The author knows his Antinous History and so the reading is deliciously slow-going for any true fan of historical crime novels. The author peppers the text with Greek and Latin terms and names and expressions which cause the reader to go to the book shelf to dust off reference works. The historical details are a delight.

And the characters are outlined in a vivid way which is like meeting old friends. The description of Hadrian is perfect and the author also brings to life flamboyant heir-apparent Lucius, the Empress Sabina, her confidante Julia Balbilla, the Egyptian magician/priest Pachrates and indeed the entire Imperial coterie. Even the Oracle of Siwa Oasis makes a cameo appearance, uttering seemingly incoherent clues which ultimately lead to the unravelment of the mystery.

Gardiner's Antinous is blonde with blue-grey eyes and pale skin. He is left-handed we learn as Suetonius wonders if He had inflicted the slash to his left wrist in an attempt to commit suicide and someone says, but sire, the Boy was left-handed, so it is unlikely he would have held his ceremonial dagger in his right hand to do such a deed. And where is the lapis-lazuli talismanic ring (a magical gift from Hadrian) which Antinous always wore on his finger? The ring was supposed to ensure immortality ....

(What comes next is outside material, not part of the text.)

-8.469], [-8.813, 0.727, -8.47], [-10.07, 2.906, -8.467], [-3.776, 3.632, -7.956], [-6.294, 3.635, -7.957], [-2.518, 1.453, -7.955], [-7.552, 1.452, -7.957], [-8.812, 3.633, -7.958], [-5.035, 1.453, -7.959], [-10.07, 1.454, -7.954], [-1.258, 3.632, -7.958], [-6.294, 3.634, -6.416], [-3.778, 3.634, -6.416], [-10.071, 1.455, -6.414], [-2.515, 1.452, -6.415], [-5.034, 1.452, -6.417], [-7.555, 1.453, -6.416], [-8.812, 3.632, -6.416], [-1.259, 3.631, -6.417], [-8.813, 2.179, -5.904], [-10.07, 0.001, -5.905], [-1.258, 2.179, -5.903], [-3.774, 2.18, -5.905], [-7.553, -0.001, -5.904], [-6.295, 2.18, -5.903], [-2.518, -0.001, -5.906], [-5.035, -0.002, -5.903], [-0.0, 4.361, -4.362], [-1.26, 2.178, -4.364], [-6.293, 2.18, -4.361], [-8.811, 2.18, -4.364], [-7.552, -0.001, -4.363], [-2.519, 4.362, -4.364], [-3.777, 2.181, -4.363], [-5.037, -0.002, -4.363], [-3.779, 0.727, -3.851], [-5.035, 2.908, -3.849], [-1.259, 0.726, -3.849], [-2.518, 2.907, -3.85], [-8.811, 0.727, -3.851], [0.0, 2.905, -3.852], [-6.293, 0.726, -3.85], [-7.553, 2.907, -3.851], [-3.777, 0.727, -2.313], [-5.036, 2.907, -2.313], [-1.259, 0.727, -2.313], [-2.518, 2.907, -2.313], [-8.812, 0.727, -2.313], [0.0, 2.907, -2.313], [-6.294, 0.727, -2.313], [-7.553, 2.907, -2.313], [-2.518, 1.454, -1.799], [-3.777, 3.634, -1.799], [0.0, 1.454, -1.799], [-1.259, 3.634, -1.799], [-7.553, 1.454, -1.799], [-8.812, 3.634, -1.799], [-5.036, 1.454, -1.799], [-6.294, 3.634, -1.799], [-2.518, 1.454, -0.257], [-3.777, 3.634, -0.257], [0.0, 1.454, -0.257], [-1.259, 3.634, -0.257], [-7.553, 1.454, -0.257], [-8.812, 3.634, -0.257], [-5.036, 1.454, -0.257], [-6.294, 3.634, -0.257], [-1.259, 2.18, 0.257], [-2.518, 4.361, 0.257], [-8.812, 2.18, 0.257], [0.0, 4.361, 0.257], [-6.294, 2.18, 0.257], [-7.553, 4.361, 0.257], [-3.777, 2.18, 0.257], [-5.036, 4.361, 0.257], [-1.259, 2.18, 1.799], [-2.518, 4.361, 1.799], [-8.812, 2.18, 1.799], [0.0, 4.361, 1.799], [-6.294, 2.18, 1.799], [-7.553, 4.361, 1.799], [-3.777, 2.18, 1.799], [-5.036, 4.361, 1.799], [0.0, 2.907, 2.313], [-1.259, 0.727, 2.313], [-7.553, 2.907, 2.313], [-8.812, 0.727, 2.313], [-5.036, 2.907, 2.313], [-6.294, 0.727, 2.313], [-2.518, 2.907, 2.313], [-3.777, 0.727, 2.313], [-0.0, 2.906, 3.85], [-1.257, 0.726, 3.851], [-7.554, 2.909, 3.851], [-8.814, 0.727, 3.849], [-5.036, 2.907, 3.854], [-6.293, 0.725, 3.85], [-2.518, 2.907, 3.851], [-3.778, 0.726, 3.85], [-8.814, 3.635, 4.361], [-10.071, 1.454, 4.361], [-7.554, 1.453, 4.362], [-3.776, 3.634, 4.362], [-2.518, 1.452, 4.363], [-1.259, 3.632, 4.363], [-6.295, 3.634, 4.363], [-5.036, 1.452, 4.364], [-0.0, 1.453, 5.901], [-8.813, 3.632, 5.902], [-3.776, 3.632, 5.903], [-2.52, 1.452, 5.905], [-7.553, 1.451, 5.904], [-1.26, 3.634, 5.905], [-6.298, 3.632, 5.904], [-5.038, 1.452, 5.905], [-8.812, 2.178, 6.414], [-3.778, 2.178, 6.414], [-10.07, 4.36, 6.415], [-1.26, 2.179, 6.412], [-6.296, 2.178, 6.416], [-2.519, 4.36, 6.415], [-7.556, 4.36, 6.414], [-5.036, 4.356, 6.415], [-8.812, 2.18, 7.957], [-0.001, 4.359, 7.956], [-3.78, 2.179, 7.956], [-1.262, 2.18, 7.953], [-2.52, 4.36, 7.956], [-7.557, -0.002, 7.956], [-6.296, 2.18, 7.956], [-5.037, 4.358, 7.955], [-8.816, 0.725, 8.47], [-0.003, 2.905, 8.467], [-1.259, 0.728, 8.466], [-7.553, 2.906, 8.47], [-2.519, 2.905, 8.467], [-5.038, 2.908, 8.466], [-6.294, 0.724, 8.465], [-3.781, 0.724, 8.467], [-1.26, 0.727, 10.011], [-5.04, 2.906, 10.015], [-8.817, 0.725, 10.017], [-0.002, 2.905, 10.016], [-7.555, 2.907, 10.012], [-2.521, 2.91, 10.014], [-6.297, 0.729, 10.016], [-3.779, 0.726, 10.018], [-6.298, 3.634, 10.507], [-8.813, 3.63, 10.499], [-3.781, 3.632, 10.503], [-5.038, 1.453, 10.498], [-7.558, 1.455, 10.501], [-0.002, 1.453, 10.502], [-1.262, 3.636, 10.5], [-2.518, 1.454, 10.503], [-6.301, 3.639, 11.892], [-7.561, 1.451, 11.892], [-8.801, 3.643, 11.908], [-3.784, 3.629, 11.893], [-10.065, 1.452, 11.893], [-2.524, 1.464, 11.894], [-1.255, 3.63, 11.896], [-5.018, 1.452, 11.901], [-9.23, 2.644, 13.973], [-5.864, 1.162, 13.987], [-2.513, 4.081, 13.976], [-1.483, 1.957, 14.875], [-8.196, 0.507, 14.877], [-4.835, 3.402, 14.877], [-7.175, 2.695, 15.482], [-0.464, 4.148, 15.485], [-3.816, 1.232, 15.488], [-9.533, 1.955, 16.383], [-6.176, 0.5, 16.385], [-2.818, 3.404, 16.392], [-8.534, 4.12, 17.195], [-1.819, 1.212, 17.197], [-5.178, 2.666, 17.195], [-4.171, 0.486, 17.966], [-0.813, 3.393, 17.965], [-7.528, 1.94, 17.963], [-3.166, 2.654, 18.8], [0.192, 1.2, 18.798], [-6.524, 4.108, 18.798], [-5.514, 1.92, 19.611], [-2.156, 0.466, 19.612], [-8.87, 3.373, 19.612], [-4.514, 4.094, 20.422], [-1.156, 2.639, 20.423], [-7.871, 1.186, 20.422], [-3.514, 1.906, 21.234], [-0.156, 0.452, 21.233], [-6.871, 3.359, 21.233], [-2.506, 4.077, 22.045], [-9.22, 2.622, 22.046], [-5.864, 1.169, 22.046], [-4.856, 3.34, 22.877], [-1.499, 1.886, 22.878], [-8.212, 0.432, 22.879]]}, "structure_relaxed_in_r2scan": {"lattice_angstrom": [[0.0, 4.361, 0.0], [-10.071, 0.0, 0.0], [0.271, 0.879, 42.403]], "species": ["Ni", "Ni", "Ni", "Ni", "Ni", "Ni", "Ta", "Ta", "Ta", "Ni", "Ni", "Ni", "Ni", "Ni", "Ni", "F", "F", "F", "F", "F", "F", "F", "F", "C", "C", "C", "C", "C", "C", "C", "C", "C", "C", "C", "C", "C", "C", "C", "C", "C", "C", "C", "C", "C", "C", "C", "C", "C", "C", "C", "C", "C", "C", "C", "C", "C", "C", "C", "C", "C", "C", "C", "C", "C", "C", "C", "C", "C", "C", "C", "C", "C", "C", "C", "C", "C", "C", "C", "C", "C", "C", "C", "C", "C", "C", "C", "C", "C", "C", "C", "C", "C", "C", "C", "C", "C", "C", "C", "C", "C", "C", "C", "C", "C", "C", "C", "C", "C", "C", "C", "C", "C", "C", "C", "C", "C", "C", "C", "C", "C", "C", "C", "C", "C", "C", "C", "C", "C", "C", "C", "C", "C", "C", "C", "C", "C", "C", "C", "C", "C", "C", "C", "C", "C", "C", "C", "C", "C", "C", "C", "C", "C", "C", "C", "C", "C", "C", "C", "C", "C", "C", "C", "C", "C", "C", "C", "C", "C", "C", "C", "C", "C", "C", "C", "C", "C", "C", "C", "C", "C", "C", "C", "C", "C", "C", "C", "C", "C", "C", "C", "C", "C", "C", "C", "C", "C", "C", "C", "C", "F", "F", "F", "F", "F", "F", "F", "F", "Ni", "Ni", "Ni", "Ni", "Ni", "Ni", "Ta", "Ta", "Ta", "Ni", "Ni", "Ni", "Ni", "Ni", "Ni", "Ni", "Ni", "Ni", "Ta", "Ta", "Ta", "Ni", "Ni", "Ni", "Ni", "Ni", "Ni", "Ni", "Ni", "Ni", "Ta", "Ta", "Ta", "Ni", "Ni", "Ni"], "cartesian_positions_angstrom": [[-7.418, 1.736, -18.063], [-4.063, 0.282, -18.064], [-0.704, 3.19, -18.065], [-3.055, 2.461, -17.29], [-6.411, 3.914, -17.287], [-9.768, 1.008, -17.29], [-2.05, 0.272, -16.377], [-5.407, 1.724, -16.371], [-8.764, 3.18, -16.374], [-7.735, 1.025, -15.71], [-1.022, 2.481, -15.712], [-4.377, 3.931, -15.71], [-10.067, 0.366, -14.909], [-3.348, 1.812, -14.906], [-6.711, 3.268, -14.904], [-6.295, 2.18, -11.892], [-3.775, 2.186, -11.896], [0.001, 4.36, -11.894], [-2.515, 4.355, -11.89], [-5.03, -0.006, -11.893], [-7.55, 0.002, -11.889], [-1.258, 2.185, -11.892], [-8.806, 2.181, -11.889], [-2.518, 0.002, -10.529], [-5.033, 0.0, -10.531], [-6.293, 2.182, -10.528], [-1.26, 2.18, -10.531], [-7.552, -0.002, -10.526], [-8.812, 2.179, -10.528], [-3.774, 2.181, -10.529], [-10.072, -0.0, -10.526], [-6.292, 0.727, -10.029], [-5.033, 2.909, -10.028], [-7.554, 2.905, -10.027], [-2.516, 2.909, -10.029], [-1.259, 0.728, -10.026], [-8.811, 0.726, -10.027], [-3.776, 0.728, -10.027], [-0.001, 2.905, -10.027], [-6.293, 0.727, -8.481], [-2.518, 2.91, -8.482], [-7.552, 2.907, -8.48], [-5.035, 2.91, -8.482], [-3.776, 0.729, -8.48], [-1.26, 0.727, -8.48], [-8.811, 0.727, -8.48], [-10.071, 2.908, -8.48], [-3.776, 3.637, -7.965], [-6.295, 3.635, -7.965], [-2.518, 1.456, -7.965], [-7.552, 1.454, -7.966], [-8.811, 3.634, -7.968], [-5.035, 1.456, -7.967], [-10.071, 1.453, -7.966], [-1.259, 3.634, -7.965], [-6.294, 3.636, -6.423], [-3.776, 3.635, -6.423], [-10.07, 1.454, -6.424], [-2.518, 1.454, -6.423], [-5.035, 1.454, -6.425], [-7.553, 1.456, -6.425], [-8.811, 3.635, -6.426], [-1.258, 3.633, -6.423], [-8.812, 2.182, -5.91], [-10.07, -0.0, -5.911], [-1.258, 2.18, -5.91], [-3.777, 2.181, -5.909], [-7.554, 0.002, -5.911], [-6.293, 2.182, -5.911], [-2.517, 0.001, -5.909], [-5.034, 0.001, -5.908], [0.002, 4.361, -4.369], [-1.257, 2.179, -4.368], [-6.294, 2.181, -4.368], [-8.811, 2.182, -4.368], [-7.552, 0.001, -4.369], [-2.516, 4.359, -4.367], [-3.776, 2.18, -4.368], [-5.034, 0.001, -4.367], [-3.774, 0.726, -3.854], [-5.034, 2.907, -3.855], [-1.257, 0.726, -3.854], [-2.516, 2.905, -3.854], [-8.811, 0.728, -3.855], [0.0, 2.908, -3.854], [-6.294, 0.728, -3.854], [-7.552, 2.909, -3.854], [-3.777, 0.727, -2.313], [-5.036, 2.907, -2.313], [-1.259, 0.727, -2.313], [-2.518, 2.907, -2.313], [-8.812, 0.727, -2.313], [0.0, 2.907, -2.313], [-6.294, 0.727, -2.313], [-7.553, 2.907, -2.313], [-2.518, 1.454, -1.799], [-3.777, 3.634, -1.799], [0.0, 1.454, -1.799], [-1.259, 3.634, -1.799], [-7.553, 1.454, -1.799], [-8.812, 3.634, -1.799], [-5.036, 1.454, -1.799], [-6.294, 3.634, -1.799], [-2.518, 1.454, -0.257], [-3.777, 3.634, -0.257], [0.0, 1.454, -0.257], [-1.259, 3.634, -0.257], [-7.553, 1.454, -0.257], [-8.812, 3.634, -0.257], [-5.036, 1.454, -0.257], [-6.294, 3.634, -0.257], [-1.259, 2.18, 0.257], [-2.518, 4.361, 0.257], [-8.812, 2.18, 0.257], [0.0, 4.361, 0.257], [-6.294, 2.18, 0.257], [-7.553, 4.361, 0.257], [-3.777, 2.18, 0.257], [-5.036, 4.361, 0.257], [-1.259, 2.18, 1.799], [-2.518, 4.361, 1.799], [-8.812, 2.18, 1.799], [0.0, 4.361, 1.799], [-6.294, 2.18, 1.799], [-7.553, 4.361, 1.799], [-3.777, 2.18, 1.799], [-5.036, 4.361, 1.799], [0.0, 2.907, 2.313], [-1.259, 0.727, 2.313], [-7.553, 2.907, 2.313], [-8.812, 0.727, 2.313], [-5.036, 2.907, 2.313], [-6.294, 0.727, 2.313], [-2.518, 2.907, 2.313], [-3.777, 0.727, 2.313], [-0.001, 2.905, 3.856], [-1.261, 0.726, 3.856], [-7.552, 2.908, 3.855], [-8.812, 0.725, 3.856], [-5.038, 2.908, 3.855], [-6.296, 0.728, 3.855], [-2.52, 2.907, 3.855], [-3.779, 0.726, 3.855], [-8.813, 3.631, 4.371], [-10.072, 1.451, 4.368], [-7.555, 1.455, 4.37], [-3.779, 3.634, 4.368], [-2.52, 1.453, 4.368], [-1.261, 3.632, 4.368], [-6.295, 3.636, 4.37], [-5.037, 1.455, 4.369], [-0.002, 1.452, 5.91], [-8.815, 3.635, 5.913], [-3.78, 3.634, 5.909], [-2.52, 1.451, 5.911], [-7.556, 1.455, 5.913], [-1.261, 3.631, 5.91], [-6.295, 3.637, 5.912], [-5.037, 1.455, 5.911], [-8.816, 2.18, 6.426], [-3.778, 2.181, 6.424], [-10.075, 4.36, 6.426], [-1.261, 2.177, 6.424], [-6.296, 2.182, 6.424], [-2.52, 4.358, 6.424], [-7.555, 4.362, 6.426], [-5.036, 4.362, 6.426], [-8.815, 2.181, 7.969], [-0.005, 4.36, 7.968], [-3.777, 2.18, 7.966], [-1.263, 2.179, 7.966], [-2.518, 4.359, 7.966], [-7.555, 0.001, 7.968], [-6.296, 2.182, 7.966], [-5.038, 4.362, 7.968], [-8.816, 0.726, 8.482], [-0.005, 2.906, 8.484], [-1.263, 0.727, 8.484], [-7.555, 2.908, 8.481], [-2.52, 2.906, 8.484], [-5.036, 2.907, 8.481], [-6.296, 0.729, 8.48], [-3.777, 0.726, 8.482], [-1.261, 0.728, 10.032], [-5.037, 2.908, 10.031], [-8.817, 0.724, 10.031], [-0.004, 2.907, 10.033], [-7.556, 2.905, 10.029], [-2.521, 2.909, 10.032], [-6.298, 0.725, 10.027], [-3.779, 0.728, 10.031], [-6.298, 3.634, 10.529], [-8.814, 3.631, 10.532], [-3.778, 3.636, 10.534], [-5.041, 1.453, 10.528], [-7.557, 1.45, 10.528], [-0.002, 1.453, 10.534], [-1.263, 3.636, 10.531], [-2.52, 1.455, 10.53], [-6.303, 3.635, 11.891], [-7.562, 1.443, 11.892], [-8.816, 3.633, 11.901], [-3.78, 3.636, 11.9], [-10.078, 1.45, 11.899], [-2.52, 1.458, 11.893], [-1.261, 3.637, 11.896], [-5.04, 1.455, 11.901], [-9.185, 2.603, 14.691], [-5.833, 1.151, 14.692], [-2.472, 4.059, 14.69], [-1.446, 1.944, 15.498], [-8.158, 0.488, 15.5], [-4.802, 3.396, 15.498], [-7.13, 2.697, 16.163], [-0.416, 4.151, 16.158], [-3.773, 1.243, 16.16], [-9.483, 1.962, 17.072], [-6.125, 0.508, 17.073], [-2.768, 3.416, 17.071], [-8.475, 4.14, 17.85], [-1.76, 1.232, 17.849], [-5.117, 2.686, 17.85], [-4.116, 0.505, 18.638], [-0.76, 3.412, 18.637], [-7.474, 1.958, 18.639], [-3.107, 2.67, 19.471], [0.249, 1.216, 19.471], [-6.464, 4.123, 19.472], [-5.456, 1.934, 20.283], [-2.1, 0.481, 20.282], [-8.814, 3.388, 20.282], [-4.454, 4.104, 21.095], [-1.097, 2.651, 21.094], [-7.811, 1.197, 21.095], [-3.451, 1.914, 21.907], [-0.094, 0.46, 21.907], [-6.808, 3.367, 21.907], [-2.444, 4.086, 22.717], [-9.156, 2.632, 22.717], [-5.8, 1.178, 22.718], [-4.792, 3.343, 23.552], [-1.435, 1.89, 23.549], [-8.148, 0.435, 23.551]]}}], "notes_on_the_results": {"notes": ["the search could add or remove atoms at the chemical potentials given, as if from a reservoir, and the interface energy includes what that gained; had the two crystals been their only source, with pure elements left over, the same cells would give −2.96 J/m², or less if those elements reacted in turn"]}, "run_times": ["structure search with the learned potential PET-MAD, 5 runs (108 to 243 atoms): 927 to 2,431 s each on 16 vCPUs (AMD EPYC).", "r²SCAN relaxation in our DFT code, 4 runs (108 to 243 atoms): 605 to 1,707 s each on 16 vCPUs (AMD EPYC).", "r²SCAN single point in our DFT code, 4 runs (108 to 243 atoms): 321 to 3,651 s each on 16 vCPUs (AMD EPYC, Intel Xeon)."]}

What was it that caused such passions among all those who encountered Antinous? Suetonius learns the answer to that question from one person who loved Antinous whole-heartedly. What is it, Suetonius demands, which inspires such ardor among the admirers of Antinous? He is told:

"It is beauty, my lord. A beauty of character, a beauty of spirit, a beauty of humanity. Beauty, too, of form and shape, but this was not the primary beauty. It would pass soon into time. Antinous was a beguiling personality whose openness communicated sincerity, security, and wholeheartedness. His spirit was alive to life and love .... Antinous was Apollo incarnate, he was Apollo alive in this world, here, now, with us to see and touch today. He was not distant, out of reach, silent. Old philosophers tell us Greeks how human beauty is a reflection of the divine among us. Yet unlike remote Apollo ... Antinous possessed an emotional warmth no god displays to devotees. For Antinous, LOVE must be tangible and active. In him, it was, generously."

In the end, Suetonius discovers precisely how and why Antinous died. And the discovery is such a devastating blow to the Emperor that he suppresses the investigation findings and forbids any mention of the case under penalty of exile. And that is The Hadrian Enigma -- A Forbidden Story.